Movit Media announces $500,000 private placement

pcNewsWire Movit Media Corp. (TSX-V: MV) intends to close a non-brokered private placement of up to 6,250,000 units at a price of $0.08 per unit for gross proceeds of up to $500,000.

Proceeds will be used for working capital purposes.

Press Release

Movit Announces Non-Brokered Private Placement of up to $500,000; Closes Debt Conversion

VANCOUVER, BC–(Marketwired – May 17, 2017) – Movit Media Corp. (TSX VENTURE: MV) (the “Company”) wishes to announce that it will be conducting a non-brokered private placement to raise up to $500,000 in funds (the “Offering”). The Offering will consist of up to 6,250,000 units at a price of $0.08 per unit (the “Placement Units”). Each Placement Unit will consist of one (1) common share and one (1) common share purchase warrant, exercisable at $0.10 per share for a period of 24 months after issuance. The Offering has received conditional approval by the TSX Venture Exchange. The Offering may be closed in tranches and is subject to final regulatory approval.
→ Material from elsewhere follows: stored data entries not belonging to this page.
Si 5.603 8.825 6.673
Mo 1.581 1.583 7.321
Mo 8.009 1.583 7.321
Mo 4.793 4.797 7.321
Mo 11.22 4.797 7.321
Mo 1.576 8.011 7.321
Mo 8.004 8.011 7.321
Si 3.982 0.769 7.968
Si 10.41 0.769 7.968
Si 0.765 3.983 7.968
Si 7.193 3.983 7.968
Si 3.977 7.197 7.968
Si 10.404 7.197 7.968
Si 3.196 3.199 8.641
Si 9.624 3.199 8.641
Si -0.02 6.413 8.641
Si 6.407 6.413 8.641
Si 3.191 9.627 8.641
Si 9.619 9.627 8.641
Mo 5.597 2.385 9.289
Mo 12.024 2.385 9.289
Mo 2.38 5.599 9.289
Mo 8.808 5.599 9.289
Mo -0.836 8.813 9.289
Mo 5.591 8.813 9.289
Si 1.57 1.571 9.937
Si 7.997 1.571 9.937
Si 4.781 4.785 9.937
Si 11.209 4.785 9.937
Si 1.564 7.999 9.937
Si 7.992 7.999 9.937
Si 4 0.787 10.609
Si 10.428 0.787 10.609
Si 0.784 4.001 10.609
Si 7.212 4.001 10.609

In accordance with applicable securities legislation, the Placement Units (including any underlying warrants) will be subject to a hold period of four months plus one day from the date of closing.
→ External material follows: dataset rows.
Ta -0.475 8.541 38.018
Ta 2.628 8.541 38.018
B 1.076 0.662 38.764
B 4.179 0.662 38.764
B 1.076 3.814 38.764
B 4.179 3.814 38.764
B -2.027 6.965 38.764
B 1.076 6.965 38.764
B 2.628 0.661 39.83
B 5.731 0.661 39.83
B -0.475 3.813 39.83
B 2.628 3.813 39.83
B -0.475 6.965 39.83
B 2.628 6.965 39.83
Ta 1.076 2.237 40.54
Ta 4.179 2.237 40.54
Ta 1.076 5.388 40.54
Ta 4.179 5.388 40.54
Ta -2.027 8.54 40.54
Ta 1.076 8.54 40.54
Ta 2.631 0.661 42.446
Ta 5.734 0.661 42.446
Ta -0.472 3.813 42.446
Ta 2.631 3.813 42.446
Ta -0.472 6.965 42.446
Ta 2.631 6.965 42.446
B 1.08 2.237 42.858
B 4.183 2.237 42.858
B 1.08 5.389 42.858
B 4.183 5.389 42.858
B -2.023 8.541 42.858
B 1.08 8.541 42.858

The strained slab of Cmmm Ta5B6(010) alone (72 B and 60 Ta atoms), relaxed in r2SCAN+rVV10:
132
Lattice="6.2061 0 0 -3.103 9.4553 0 0 0 35.84" pbc="T T F"
B -0.488 2.257 7.128
B 2.615 2.257 7.128
B -0.488 5.408 7.128
B 2.615 5.408 7.128
B -0.488 8.56 7.128
B 2.615 8.56 7.128
Ta 1.064 0.681 7.88
Ta 4.167 0.681 7.88
Ta 1.064 3.833 7.88
Ta 4.167 3.833 7.88
Ta -2.039 6.984 7.88
Ta 1.064 6.984 7.88
B -0.488 2.257 8.85
B 2.615 2.257 8.85
B -0.488 5.409 8.85
B 2.615 5.408 8.85
B -0.488 8.56 8.85
B 2.615 8.56 8.85
B 1.064 2.257 9.814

The Company would also like to announce that, further to its news release of March 3, 2017, the TSX Venture Exchange has accepted the Company’s filing to issue 3,760,324 common shares to settle outstanding debt of $394,834. In addition to the statutory four-month hold period, 2,703,182 common shares representing $283,834 of the debt, are subject to additional timed releases with 50% releasable on July 4, 2017, 25% releasable September 4, 2017 and the remaining 25% releasable on December 4, 2017.

The Company also wishes to announce that on April 24, 2017, final acceptance was received from the TSX Venture Exchange for the private placement that had been announced in the press release of November 3, 2015 and that was subsequently closed on December 13, 2016.

Monies raised from the Offering will be used for working capital purposes. It is also noteworthy that as a result of the debt conversion, the Company’s liabilities will only be composed of current operational liabilities.


“Stephen D. Inouye”

Forward Looking Statements

Neither TSX Venture Exchange nor its Regulation Services Provider (as that term is defined in the policies of the TSX Venture Exchange) accepts responsibility for the adequacy or accuracy of the release.